Three of the friendliest rhyme schemes
AABB (rhyming in pairs) is the simplest and most singable; ABAB (alternate rhyme) has more rise and fall; ABCB (only lines 2 and 4 rhyme) is the freest and good for storytelling. Starting your first song with AABB is the safest bet.
A practical Chinese approach: four lines per section, with lines 1, 2, and 4 rhyming and line 3 set free to vary (the “setup — develop — turn — resolve” shape, with the start and end echoing each other).
The Thirteen Rhymes: a quick reference for Chinese rhyming
Group the finals of Mandarin into 13 “rhymes” (fa-hua, suo-bo, nie-xie, yi-qi, gu-su, huai-lai, hui-dui, yao-tiao, you-qiu, yan-qian, ren-chen, jiang-yang, zhong-dong), and characters within the same rhyme can rhyme with one another — looser than classical poetry's rhymes, and plenty for popular lyrics.

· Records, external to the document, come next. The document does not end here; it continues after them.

GGA-PBE run on Mn6AuGaC2 in P4/mmm, #123 finished: density of states at the Fermi level = 0.623 states/eV per atom, spin polarisation near the Fermi level = -55.13 %, largest spin moment on one atom = 2.647 μB
MS2 run on ordered Ta0.5Nb0.5N in P-6m2, #187, pressurized to 6 GPa finished: density of states at the Fermi level = 0.171 states/eV per atom, mean Fermi velocity = 4.702 10⁵ m/s
LDA run on Ta2CrC2 in R-3m finished: density of states at the Fermi level = 0.613 states/eV per atom, spin polarisation near the Fermi level = 63.81 %, largest spin moment on one atom = 1.332 μB
GGA-PBEsol run on PbVCO in P3m1, #156 finished: density of states at the Fermi level = 0.199 states/eV per atom, mean Fermi velocity = 5.225 10⁵ m/s
r²SCAN run on ordered Sn0.5Ge0.5 in R-3m, #166 finished: density of states at the Fermi level = 0.121 states/eV per atom
GGA-PBE run on Ni in Im-3m finished: density of states at the Fermi level = 1.479 states/eV per atom, mean Fermi velocity = 3.045 10⁵ m/s, spin polarisation near the Fermi level = -57.03 %, largest spin moment on one atom = 0.545 μB [lab value: Ni (Fm-3m): ordered moment 0.62 μB (for Ni, neutron scattering)]
GGA-PBE run on ordered Hf0.25Ti0.75N in P4/mmm, #123 finished: density of states at the Fermi level = 0.436 states/eV per atom
GGA-PBE run on HfZrCSe in R3m, #160, biaxial ε∥ = +2.4%, (0001) plane (remark: doubtful: the smearing may have much effect on the result) finished: density of states at the Fermi level = 0.221 states/eV per atom
GGA-PBE run on YInAlSb3 in I4mm, #107 finished: density of states at the Fermi level = 0.473 states/eV per atom
r²SCAN run on CdI2-type VTe2 finished: density of states at the Fermi level = 0.643 states/eV per atom, mean Fermi velocity = 2.552 10⁵ m/s, spin polarisation near the Fermi level = 74.04 %, largest spin moment on one atom = 1.458 μB
SCAN run on IrPd3 in P-6m2, at 2 GPa finished: density of states at the Fermi level = 1.657 states/eV per atom
GGA-PBEsol run on NbVSi2 in Cmmm, #65 finished: density of states at the Fermi level = 0.660 states/eV per atom, mean Fermi velocity = 4.876 10⁵ m/s
LDA run on Al4C2Ge in R3m, #160, pressurized to 3 GPa finished: density of states at the Fermi level = 0.249 states/eV per atom
GGA-PBE run on Sn4CuAu3 in P-3m1, #164, +2% biaxial strain in (0001), no Poisson relaxation finished: density of states at the Fermi level = 0.360 states/eV per atom, energy relative to the unstrained cell = 8.192 meV/atom, mean in-plane stress, positive in tension = 2.969 GPa
GGA-PBEsol run on ScFe4AlN2 in P-6m2, #187 (remark: not the ground state) finished: density of states at the Fermi level = 1.239 states/eV per atom, spin polarisation near the Fermi level = -56.20 %, largest spin moment on one atom = 0.690 μB
WC run on NbMoS4 in P-6m2, #187, biaxial ε∥ = +3%, (0001) plane finished: density of states at the Fermi level = 0.481 states/eV per atom
GGA-PBEsol run on zincblende HfN finished: density of states at the Fermi level = 0.320 states/eV per atom, energy relative to the P63/mmc structure = 336.4 meV/atom
rev-vdW-DF2 run on Pb2ZnH6 in I4/mmm, #139 finished: density of states at the Fermi level = 0.147 states/eV per atom
GGA-PBEsol run on RuWO5 in Amm2, #38, biaxial ε∥ = -0.75%, (100) plane finished: density of states at the Fermi level = 0.247 states/eV per atom, energy relative to the unstrained cell = 2.533 meV/atom, mean in-plane stress, positive in tension = -4.237 GPa
r²SCAN run on PbRuO3 in Pm-3m, #221 finished: density of states at the Fermi level = 0.252 states/eV per atom, spin polarisation near the Fermi level = -61.09 %, largest spin moment on one atom = 1.271 μB
LDA run on TaSnSe4 in P2/m, #10, uniaxial strain ∥ [001]: +1.5% finished: density of states at the Fermi level = 0.506 states/eV per atom, uniaxial stress, positive in tension = 1.389 GPa
GGA-PBE run on cubic Laves phase TiCo2, uniaxial strain ∥ [001]: +1.5% finished: density of states at the Fermi level = 1.534 states/eV per atom, energy relative to the unstrained cell = 2.025 meV/atom, uniaxial stress, positive in tension = 3.399 GPa
GGA-PBE run on ordered CoGa0.5Al0.5 in P4/mmm, #123 finished: density of states at the Fermi level = 0.518 states/eV per atom, mean Fermi velocity = 2.564 10⁵ m/s
GGA-PBEsol run on ordered HgTe0.5S0.5 in R-3m, #166, at the lattice parameters of Pb2TeS finished: density of states at the Fermi level = 0.782 states/eV per atom
AM05 run on Hf4In2BO in P-3m1, #164 finished: density of states at the Fermi level = 0.489 states/eV per atom
LDA run on CsCu4Se3 in P4/mmm, #123 finished: density of states at the Fermi level = 0.372 states/eV per atom
r2SCAN+rVV10 run on hexagonal close-packed Ru (remark: doubtful) finished: density of states at the Fermi level = 0.762 states/eV per atom
r²SCAN run on PdPbBi in I4mm, #107 finished: density of states at the Fermi level = 0.388 states/eV per atom, mean Fermi velocity = 9.255 10⁵ m/s
LDA run on Pb2Ga2Te5 in P-3m1, #164 (remark: doubtful) finished: density of states at the Fermi level = 0.454 states/eV per atom
GGA-PBE run on LaPtInSi2 in Pmm2 finished: density of states at the Fermi level = 0.376 states/eV per atom
LDA run on Ru3PtRh2 in P3m1, #156, biaxial ε∥ = -3%, (0001) plane finished: density of states at the Fermi level = 1.131 states/eV per atom, mean in-plane stress, positive in tension = -23.17 GPa
PBE+D3(BJ) run on zeta′-Ag2Ga, pressurized to 1.5 GPa (remark: doubtful) finished: density of states at the Fermi level = 0.344 states/eV per atom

Don't agonize over a perfect rhyme: near-rhymes (like ai / ei) work well too, and keeping “the word you actually want to say” matters more than forcing a rhyme.
- 💡 Try to land your stressed words on strong beats; align the melody's high point with the word you most want to emphasize, and the chorus will grab people.
Practice checklist
- Fill words into your chorus melody “one word per slot,” using AABB rhyme first.
- Pick one “rhyme” and list a few characters that rhyme with each other, ready to use.